In order for the automaker to assure success, there’s a lot that needs to happen sooner rather than later. Zellmer mentioned preparing dealers to sell and service the vehicles and getting charging infrastructure in place at dealerships ahead of time. This is not only for dealers to charge the cars but also for customer use. Not to mention a separate, nationwide charging network. He said:
“With battery technology, there are certain things you have to take into consideration when you work on those cars, or when you store the batteries or exchange them.”
“We have to work on our charging infrastructure [across] the nation, so that range anxiety — despite the fact that we have a bigger range than 300 miles — is not a barrier.”
Steiner elaborated on the charging situation, mentioning building charging infrastructure in the U.S. (“Electrify America”) and in Europe, specifically on the Autobahn. He said the automaker needs to focus fast charging where it’s needed. Even once cars can achieve some 450-600 miles of range, there will still come a time when they need to be charged on the road, and it needs to be fast. Steiner explained:
“There is no need for super fast charging at home, because you have time overnight … For long-distance driving, we think the breakthrough will come with really short recharging time.”

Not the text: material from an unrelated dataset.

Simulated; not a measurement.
{"formula": "Ba4Bi3F17", "space_group": "P1", "property": "surface energy and band edges", "of": {"face": "(0 0 1)", "terminations": ["F, with Bi at 0.26 Å, F at 0.37 Å and 2 F at 0.87 Å beneath it as cut", "F, with Ba at 0.23 Å, F at 0.46 Å and BaF2 at 0.66 Å beneath it as cut"]}, "method": {"name": "r²SCAN on a slab", "program": "dft"}, "notes": ["The cut parts a slightly buckled plane of atoms, and a face that ends in the whole plane can have very different values.", "The cut breaks 12.9 Ba–F (2.63 to 3.18 Å) and 8.2 Bi–F (2.28 to 2.46 Å) bonds per nm², for the two new faces together.", "The slab's two sides differ, so its energy and stress are their means, and any pair of numbers is in the order of the terminations.", "The slab is bare and stoichiometric. A learned potential (PET-OMat) chose its cut.", "The values leave out spin–orbit coupling.", "The remaining notes are on the crystal's structure and ground state.", "Without spin–orbit coupling, the gap in r²SCAN of a compound of Pb, Bi or Po can be far wider than the real one, as it is in PbTe and Bi₂Te₃.", "With spin–orbit coupling a gap in r²SCAN is usually too narrow, so it needn't be nearer the real one than the gap without."], "caution": "Some of these results are doubtful; see the notes after them.", "structure": {"cell": {"a": 9.43, "b": 9.477, "c": 9.53, "alpha": 72.69, "beta": 72.76, "gamma": 72.93}, "sites": [["Ba", "1a", 0, 0, 0], ["Ba", "1a", 0.0394, 0.6259, 0.791], ["Ba", "1a", 0.1968, 0.9508, 0.3683], ["Ba", "1a", 0.2467, 0.5773, 0.1722], ["Ba", "1a", 0.3677, 0.2018, 0.9396], ["Ba", "1a", 0.4191, 0.8372, 0.7455], ["Ba", "1a", 0.5709, 0.1577, 0.3276], ["Ba", "1a", 0.6165, 0.7824, 0.1115], ["Bi", "1a", 0.1219, 0.2722, 0.5979], ["Bi", "1a", 0.4618, 0.5055, 0.5209], ["Bi", "1a", 0.6911, 0.425, 0.8978], ["Bi", "1a", 0.7808, 0.0663, 0.671], ["Bi", "1a", 0.8422, 0.7349, 0.4421], ["Bi", "1a", 0.9254, 0.3511, 0.2187], ["F", "1a", 0.0396, 0.0467, 0.6725], ["F", "1a", 0.0479, 0.8139, 0.2694], ["F", "1a", 0.0506, 0.5437, 0.5105], ["F", "1a", 0.0977, 0.1521, 0.1317], ["F", "1a", 0.1226, 0.2832, 0.3431], ["F", "1a", 0.1315, 0.4352, 0.0371], ["F", "1a", 0.171, 0.7472, 0.9208], ["F", "1a", 0.2314, 0.1038, 0.7955], ["F", "1a", 0.2624, 0.4039, 0.7012], ["F", "1a", 0.288, 0.7154, 0.6022], ["F", "1a", 0.3127, 0.8894, 0.0546], ["F", "1a", 0.3294, 0.0623, 0.5109], ["F", "1a", 0.3506, 0.3845, 0.413], ["F", "1a", 0.3827, 0.6791, 0.3189], ["F", "1a", 0.4477, 0.0321, 0.1936], ["F", "1a", 0.4831, 0.346, 0.0776], ["F", "1a", 0.5055, 0.4837, 0.7663], ["F", "1a", 0.5211, 0.6265, 0.9786], ["F", "1a", 0.5655, 0.2349, 0.6089], ["F", "1a", 0.573, 0.9713, 0.8394], ["F", "1a", 0.6019, 0.6942, 0.4552], ["F", "1a", 0.6511, 0.4371, 0.3142], ["F", "1a", 0.6645, 0.9348, 0.5453], ["F", "1a", 0.7065, 0.174, 0.8752], ["F", "1a", 0.7568, 0.6334, 0.7144], ["F", "1a", 0.7626, 0.9102, 0.233], ["F", "1a", 0.7983, 0.244, 0.1051], ["F", "1a", 0.8152, 0.535, 0.0157], ["F", "1a", 0.8529, 0.8692, 0.8865], ["F", "1a", 0.8638, 0.3084, 0.5902], ["F", "1a", 0.8667, 0.1338, 0.3947], ["F", "1a", 0.914, 0.5937, 0.2555], ["F", "1a", 0.9549, 0.8435, 0.5646], ["F", "1a", 0.9722, 0.3331, 0.8182]], "relaxed_in": "r²SCAN", "starting_structure": "a calculated one from the Materials Project", "slab": {"atoms": 144, "thickness_A": 26.6, "surface_cell": {"a": 9.43, "b": 9.48, "gamma": 72.9}}}, "values": {"mean_surface_energy_J_per_m2": null, "ionisation_energy_eV": null, "electron_affinity_eV": null}, "ground_state": {"method": "r²SCAN", "program": "dft", "energy_above_hull_meV_per_atom": 0, "magnetic_order": "none"}, "notes_on_the_results": {"notes": ["As cut, the slab has an electric field inside, from a polar cut or from charge that passes between its sides, and it wasn't relaxed. Another termination of this face needn't have one. Such a field tilts a slab's levels, and makes its energy depend on its thickness. So its figures are unreliable, and none is given as a value.", "The remaining notes are on the crystal's structure and ground state.", "The ground state's band edges weren't searched for again with spin–orbit coupling, so its gap with that may be too wide."], "on_the_method": {"known_error": "None applies, since it gives no value."}}, "run_times": {"this_property": ["The learned potential PET-OMat, first guess at the structure, which DFT may not use (48 atoms): 12 s on 4 vCPUs (AMD EPYC).", "The learned potential PET-OMat, screening and relaxations of candidate slabs, 8 runs: from 11 s (at most 128 atoms) to 7.2 min (at most 200 atoms, 6 faces) on 16 vCPUs, summing to 25 min.", "r²SCAN single point, 22 runs: from 16 s (48 atoms, 3×3×3 k-mesh) to 20 min (144 atoms, 36 k-points, cell with vacuum) on 16 vCPUs, summing to 93 min.", "r²SCAN single point, 2 runs (240 atoms, 16 k-points, cell with vacuum): 15 to 22 min each on 32 vCPUs (Intel Xeon).", "r²SCAN single point with band energies, 2 runs (48 atoms, bands at 1 k-point): 15 s (8 k-points) and 24 s (12 k-points) on 16 vCPUs (Intel Xeon).", "HSE06 single point with band energies (48 atoms, 8 k-points, bands at 1 k-point): 40 s on 32 vCPUs (Intel Xeon).", "Together these used 51 vCPU-hours.", "These runs were for 10 cuts of its faces together."]}}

In terms of home charging, Zellmer said that the automaker will have set plans for educating consumers. This could mean having a Porsche charging consultant come to the owner’s home and talk about what equipment is needed, how to get it properly installed, and how to use it correctly. Porsche is known for its customer service and it’s important that during this transition, the buyers see a seamless process from start to finish, complete with any necessary support.
Porsche aims to use Formula E as a significant way to bring global attention to the brand’s electrification. Making racing fans aware of the automaker’s successes with the technology is a huge leap in the right direction. Steiner shared:
“The only competitive series we were able to find is Formula E, and during several discussions we had with [Formula E CEO Alejandro] Agag and his people, we got the impression that the technical freedom we will have year by year in Formula E will give us some additional freedom to prove our technology in racing.”
“Besides being downtown, [Formula E] seems also to attract different people. There are more families, more younger people seen at Formula E races than we see at conventional, traditional racing.”
In the end, Zellmer considers the Mission E the automaker’s biggest future milestone. He said:
“In terms of milestones in the future of – from my point of view – of the battery electric vehicle, Mission E is the biggest one.”
He added that just like Porsche’s other models stand clearly above rivals’ offerings, the Mission E will follow suit. Zellmer concluded:
“I think you’re going to truly feel the Porsche-ness in that car … it’s got a different soul. So, that Porsche soul is something that we need to provide with the Mission E. And we are going to do so.”